About the Rose

About the Rose

The Rose opened as a vaudeville house on Taylor Street in 1907. We've experienced the transition to silent film, talkies, Technicolor, and now to digital projection across three unique screens, in addition to an online film library. We endeavor to bring the people of the Olympic Peninsula not only world-class film, but also high-definition ballet, opera, classical music and theatre from around the globe. We invite you to experience a film at the Rose or the Starlight Room, where the popcorn is fresh, the butter is real, the sound is superb, and every show is personally introduced. And if you're streaming a film from farther afield, welcome to the Rose!

LOCATION 
235 Taylor St.
Port Townsend, WA 98368
(360) 385 - 1039 Office
(360) 385 - 1089 Movie Hotline
office@rosetheatre.com

ADMISSION
$11 Adult; $10 Seniors & Students; $8 Children 12 & under
Starlight Room $12 (Ages 21+)
Matinees $1 less.
Box office opens 30 min. before first show of the day.
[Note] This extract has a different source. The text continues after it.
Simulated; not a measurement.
{"formula": "Tl2ZnSnS4", "space_group": "I-42m", "property": "band gap", "method": {"name": "HSE06, without phonons or spin–orbit coupling, but for the values that name the coupling", "program": "dft", "known_error": "In our tests on 56 compounds of Tl, Pb or Bi, HSE06 without spin–orbit coupling missed the measured gap by 0.5 eV on average, and was usually too wide."}, "notes": ["The change that spin–orbit coupling makes to the gap is from HSE06 made self-consistent with it.", "In our tests on 16 gaps under 4 eV, HSE06 with the coupling was 0.2 eV narrower than measured on average, and it can be 1 eV narrower in an ionic crystal.", "Coordinates of k are in the reciprocal axes of the conventional cell."], "structure": {"cell": {"a": 7.788, "c": 6.404}, "sites": [["Tl", "4c", 0, 0.5, 0], ["Zn", "2a", 0, 0, 0], ["Sn", "2b", 0, 0, 0.5], ["S", "8i", 0.1624, 0.1624, 0.2465]], "relaxed_in": "r²SCAN+rVV10", "starting_structure": "a calculated one, made by putting other elements into a structure from the Materials Project or the Crystallography Open Database and relaxing it with the learned potential PET-OMat"}, "values": {"band_gap_eV": 1.27, "gap_type": "direct", "valence_top_at": "zone-boundary point k = (1, 0, 0)", "conduction_bottom_at": "zone-boundary point k = (1, 0, 0)", "least_direct_gap_eV": 1.27, "band_gap_with_spin_orbit_eV": 1.05, "least_direct_gap_with_spin_orbit_eV": 1.05}, "ground_state": {"method": "r²SCAN+rVV10", "program": "dft", "energy_above_hull_meV_per_atom": 30, "band_gap_eV": 1.01, "band_gap_with_spin_orbit_eV": 0.79, "magnetic_order": "none"}, "run_times": {"this_property": ["HSE06 single point with band energies, 2 runs (8 atoms, bands at 1 k-point): 9 s (3×3×3 k-mesh) and 32 s (5×5×5 k-mesh) on 16 vCPUs (AMD EPYC).", "HSE06+SOC single point with band energies (8 atoms, 3×3×3 k-mesh, bands at 1 k-point): 2.2 min on 16 vCPUs (AMD EPYC).", "Together these used 47 vCPU-minutes."]}}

Special event admission varies.
Streaming prices vary.
Rose members receive discounts to most shows.

SEATING
Rose Theatre: 158 Seats
Rosebud Cinema: 79 Seats
Starlight Room (ages 21+): 46 Seats

A NOTE FROM ROCKY
I was waiting tables in a Mexican restaurant when the moment of resolve got hold of me. As surely as I was attempting to balance two plates of enchiladas, one black bean and guacamole quesadilla and a side of stuffed peppers, I knew I would open a movie theatre in Port Townsend.

I studied filmmaking at the University of Southern California. After a brief sojourn to Montana, I returned to the Northwest as a young husband, a young father and a young aspiring screenwriter. Like countless other urban expatriates, our little family settled in Port Townsend because of its proximity to and desirable distance from that Big City across the water.
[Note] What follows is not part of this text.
0.7548, 0.3583], ["Ga", 0.7525, 0.5023, 0.3609], ["P", 0.125, 0.125, 0.3149], ["As", 0.375, 0.375, 0.3149], ["P", 0.125, 0.625, 0.3149], ["As", 0.375, 0.875, 0.3149], ["P", 0.625, 0.125, 0.3149], ["As", 0.875, 0.375, 0.3149], ["P", 0.625, 0.625, 0.3149], ["As", 0.875, 0.875, 0.3149], ["Ga", 0.0044, 0.0, 0.27], ["Ga", 0.2456, 0.25, 0.27], ["Ga", 0.0044, 0.5, 0.27], ["Ga", 0.2456, 0.75, 0.27], ["Ga", 0.5044, 0.0, 0.27], ["Ga", 0.7456, 0.25, 0.27], ["Ga", 0.5044, 0.5, 0.27], ["Ga", 0.7456, 0.75, 0.27], ["P", 0.125, 0.375, 0.225], ["As", 0.375, 0.125, 0.225], ["P", 0.125, 0.875, 0.225], ["As", 0.375, 0.625, 0.225], ["P", 0.625, 0.375, 0.225], ["As", 0.875, 0.125, 0.225], ["P", 0.625, 0.875, 0.225], ["As", 0.875, 0.625, 0.225], ["Ga", 0.0044, 0.25, 0.18], ["Ga", 0.2456, 0.0, 0.18], ["Ga", 0.0044, 0.75, 0.18], ["Ga", 0.2456, 0.5, 0.18], ["Ga", 0.5044, 0.25, 0.18], ["Ga", 0.7456, 0.0, 0.18], ["Ga", 0.5044, 0.75, 0.18], ["Ga", 0.7456, 0.5, 0.18], ["P", 0.125, 0.125, 0.135], ["As", 0.375, 0.375, 0.135], ["P", 0.125, 0.625, 0.135], ["As", 0.375, 0.875, 0.135], ["P", 0.625, 0.125, 0.135], ["As", 0.875, 0.375, 0.135], ["P", 0.625, 0.625, 0.135], ["As", 0.875, 0.875, 0.135], ["Ga", 0.0069, 0.9985, 0.0873], ["Ga", 0.2439, 0.2505, 0.0901], ["Ga", 0.0116, 0.4963, 0.0906], ["Ga", 0.2456, 0.7474, 0.0873], ["Ga", 0.5033, 0.006, 0.0897], ["Ga", 0.7523, 0.2385, 0.0901], ["Ga", 0.5022, 0.5047, 0.0887], ["Ga", 0.7357, 0.7576, 0.0923], ["P", 0.1352, 0.3787, 0.0428], ["As", 0.3654, 0.1234, 0.0434], ["P", 0.1151, 0.8619, 0.0395], ["As", 0.3785, 0.632, 0.0393], ["P", 0.6218, 0.3611, 0.05], ["As", 0.8818, 0.1207, 0.039], ["P", 0.6278, 0.8863, 0.0456], ["As", 0.8571, 0.6136, 0.0538], ["Ga", 0.993, 0.2745, 0.9985], ["Ga", 0.2565, 0.9778, 0.9985], ["Ga", 0.9535, 0.738, 0.0039], ["Ga", 0.2699, 0.486, 0.993], ["Ga", 0.4755, 0.2754, 0.0036], ["Ga", 0.7695, 0.9712, 0.9948], ["Ga", 0.495, 0.786, 0.9981], ["Ga", 0.759, 0.4643, 0.0084], ["O", 0.2146, 0.991, 0.8585], ["O", 0.2253, 0.0391, 0.9442], ["Zr", 0.3238, 0.9163, 0.906], ["O", 0.3767, 0.7237, 0.7271], ["Zr", 0.7113, 0.3161, 0.5499], ["Zr", 0.0759, 0.4274, 0.691], ["O", 0.1685, 0.7831, 0.9142], ["O", 0.2358, 0.2497, 0.8844], ["O", 0.6979, 0.0648, 0.748], ["O", 0.5401, 0.2412, 0.547], ["Zr", 0.3935, 0.3667, 0.6613], ["Zr", 0.5467, 0.4231, 0.92], ["O", 0.8945, 0.9521, 0.4919], ["Zr", 0.502, 0.6205, 0.6929], ["Zr", 0.9954, 0.4725, 0.925], ["O", 0.3497, 0.561, 0.5337], ["Zr", 0.1673, 0.8893, 0.805], ["O", 0.1842, 0.5188, 0.9421], ["O", 0.9296, 0.6399, 0.9513], ["Zr", 0.5338, 0.3919, 0.7618], ["O", 0.9828, 0.187, 0.8489], ["O", 0.1494, 0.6414, 0.4648], ["Zr", 0.6117, 0.6523, 0.542], ["O", 0.2271, 0.3265, 0.6777], ["Zr", 0.799, 0.464, 0.7574], ["O", 0.9015, 0.3296, 0.788], ["O", 0.1102, 0.0771, 0.4904], ["O", 0.4734, 0.0114, 0.8955], ["O", 0.7327, 0.2222, 0.6397], ["Zr", 0.7481, 0.9792, 0.5205], ["Zr", 0.4124, 0.3957, 0.5388], ["O", 0.8769, 0.4067, 0.8841], ["O", 0.7712, 0.3367, 0.4928], ["O", 0.0399, 0.2628, 0.7194], ["O", 0.636, 0.5419, 0.735], ["O", 0.225, 0.0572, 0.6722], ["O", 0.5916, 0.816, 0.8272], ["Zr", 0.3714, 0.1317, 0.7644], ["Zr", 0.0372, 0.2016, 0.7827], ["O", 0.1367, 0.5507, 0.7381], ["O", 0.6245, 0.5858, 0.8847], ["O", 0.6042, 0.7603, 0.9545], ["Zr", 0.0913, 0.166, 0.6608], ["O", 0.5688, 0.4622, 0.6551], ["Zr", 0.0995, 0.1336, 0.8999], ["O", 0.2182, 0.2272, 0.7914], ["O", 0.5189, 0.983, 0.5991], ["O", 0.5947, 0.7579, 0.6722], ["O", 0.2659, 0.7406, 0.8139], ["O", 0.027, 0.107, 0.6002], ["O", 0.8761, 0.4606, 0.6964], ["O", 0.7987, 0.8827, 0.7847], ["O", 0.2047, 0.7717, 0.5761], ["O", 0.1519, 0.5465, 0.5877], ["O", 0.9357, 0.0768, 0.6765], 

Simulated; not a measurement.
{"formula": "AgBiMoO5", "space_group": "C2/c", "property": "refractive index and optical absorption", "method": {"name": "r²SCAN by independent particles, moved to HSE06's gap, without excitons, local fields, phonons or spin–orbit coupling", "program": "dft", "known_error": "In our tests on 54 crystals with direct gaps over 1.2 eV, it missed the refractive index measured below the gap by 3% on average, while Abbe numbers were about a quarter too high, and absorption near the edge was often only half the measured."}, "notes": ["If p, d or f levels of Bi form a band edge, spin–orbit coupling mixes them, which can brighten a weak or forbidden transition, though not one that parity forbids, and can shrink the spread between polarisations.", "The onsets share the error of HSE06's gap. In our tests on nine compounds of Cu with an early transition metal, HSE06 was usually too wide, by 0.3 eV on average, and in two such oxides of Ag it was within 0.25.", "The remaining notes are on the crystal's structure and ground state.", "r²SCAN puts Cu's and Ag's filled d levels too high, so such a compound's gap is typically 0.8 to 1.5 eV too narrow, and can close."], "caution": "Some of these results are doubtful; see the notes after them.", "values": {"refractive_index_at_long_wavelengths": 2.19, "electronic_permittivity": 4.81, "refractive_index_at_589_nm": 2.22, "refractive_index_at_589_nm_by_polarisation": {"at 3° from a": 2.16, "nearly perpendicular to the ab plane": 2.3, "along b": 2.26}, "birefringence_at_long_wavelengths": 0.318, "birefringence_at_589_nm": 0.145, "abbe_number": null, "onset_of_direct_absorption_at_1_per_μm_eV": 1.65, "onset_above_band_gap_eV": 0.12, "onset_of_direct_absorption_at_10_per_μm_eV": 3.33, "direct_absorption_at_589_nm_per_μm": 6.2, "efficiency_of_an_ideal_solar_cell_0.5_μm_thick_by_direct_absorption_percent": 26.5}, "structure": {"cell": {"a": 8.715, "b": 9.2, "c": 8.541, "beta": 118.55}, "sites": [["Ag", "4e", 0, 0.3027, 0.25], ["Bi", "4a", 0, 0, 0], ["Mo", "4e", 0, 0.6359, 0.25], ["O", "4e", 0, 0.0729, 0.25], ["O", "8f", 0.013, 0.2515, 0.5897], ["O", "8f", 0.187, 0.4785, 0.8541]], "relaxed_in": "r²SCAN", "starting_structure": "a calculated one from the Alexandria database"}, "ground_state": {"method": "r²SCAN", "program": "dft", "energy_above_hull_meV_per_atom": 148, "magnetic_order": "none"}, "notes_on_the_results": {"notes": ["Every transition is moved up by 0.62 eV, which makes the least direct gap 1.59 eV, as in HSE06. The band gap in HSE06 is 1.53 eV, and without phonons nothing is absorbed between the two.", "The transition across r²SCAN's least direct gap, at Γ, is weak: its Kane energy 2|p|²/m is 0.26 eV, as a mean over polarisations. The first transition at that point whose mean Kane energy is 1 eV or more lies 2.88 eV higher.", "Some polarisation reaches 1 per μm at 1.60 eV, and at 1.91 eV all of them do, a spread of 0.31 eV. The first polarisation lies at 29° from c and the last along b, 90° apart.", "Up to 9 eV, the mean ε₂, smoothed by 0.1 eV, has 5 peaks, of which the lowest in energy and the most prominent are 1.6 at 2.0 eV, 4.6 at 5.1 eV, 6.0 at 6.0 eV and 5.0 at 8.3 eV.", "Light of 589 nm lies above the direct gap, so the index there is the real part of a complex one, which we haven't tested and which can change fast with the wavelength. The mean index doesn't rise from 656 nm to 486, where it is 2.55 and 2.21, so it has no Abbe number.", "Sunlight (AM1.5G) offers 27.9 mA/cm² above the band gap of 1.53 eV, of which a film 500 nm thick on a mirror, with no reflection at its front, absorbs 23.4 by direct transitions. With only the radiative loss of a perfect absorber with that gap, a film's efficiency would be 26.5%.", "Spin–orbit coupling, which is left out, narrows the least direct gap by 0.15 eV, and may move the onsets by as much. The absorption at 589 nm could then be much stronger."]}, "run_times": {"this_property": ["HSE06 single point with band energies (16 atoms, 54 k-points, bands at 5 k-points): 32 s on 16 vCPUs (AMD EPYC).", "r²SCAN single point with independent-particle optics (16 atoms, 128 k-points, 64-point k-mesh for the optics, 147 bands, k·p interpolation between the k-points): 19 s on 16 vCPUs (AMD EPYC).", "r²SCAN single point with independent-particle optics (16 atoms, 128 k-points, 1 k-point for the optics, 33 empty bands): 18 s on 16 vCPUs (AMD EPYC).", "Together these used 18 vCPU-minutes."]}}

Having grown up on a healthy diet of quality programming at the original Harvard Exit Theatre in Seattle, I longed for good movies and a neighborhood cinema that fostered a sense of community. And Port Townsend - in myriad ways - showed every sign of supporting a theatre as I envisioned it.  More than seven years after that moment of resolve, the Rose Theatre re-opened in the summer of 1992. The community came together not only to finance it, but to apply the final touches of paint.  

That was nearly twenty-four years ago, and I find it just as difficult today to answer the question, What makes the Rose unique? The obvious answer would be the careful selection of movies and our stellar customer service. But the writer in me - still aspiring - needs a deeper answer, just as character requires motivation.

In his wonderful essay, "Here Is New York," E.B. White wrote of three New Yorks: the natives who give it solidity and continuity, the commuters who give the city its tidal restlessness, and the settlers who give it passion. It is the third group, White explained, "that accounts for New York's high strung disposition, its poetical deportment, its dedication to the arts, and its incomparable achievements."

Port Townsend, in a modest way, lives and breathes by the same recipe three thousand miles from that dizzying, vertical metropolis. The west may no longer be wild, but we still appreciate our landscape, and on the tip of this peninsula, surrounded by nature’s tidal restlessness, we write, we paint, we tango and collectively we watch dreams unfold at the Rose.

After all, it is the people and the stories we create that make this city and this jewel of a cinema unique.

HISTORY
Port Townsend enjoyed a lively theatre scene before the dawn of the twentieth century.  The Palace Theatre, The Standard, and the Learned Opera House showcased local talent and traveling vaudeville troupes "of the highest caliber."  The theatre opened on Water Street in 1904, moving to its current location in 1907, and quickly welcomed the invention of 'moving pictures.'

Tom Mix, Mary Pickford, Douglas Fairbanks, Lillian Gish, and countless other Hollywood stars graced the Rose Theatre's silver screen for more than fifty years before it closed its doors November 8, 1958 with the potboiler High School Confidential.  The raked auditorium floor was soon lifted, and the building became home to a succession of businesses, including a bakery, pet shop and novelty store.  When Rocky Friedman and Phil Johnson began carefully restoring the theatre in 1992 they came upon a trove of artifacts in the attic: tickets, movie posters and projectors.  

Three original murals were found on the walls of the theatre, buried under decades of wallpaper and paint.  Half of the pressed tin tiles on the ceiling of the main auditiorium are original.  The Rose reopened July 11, 1992, and with the addition of the Rosebud Cinema three years later, has become one of the most treasured features of Port Townsend's National Historic District.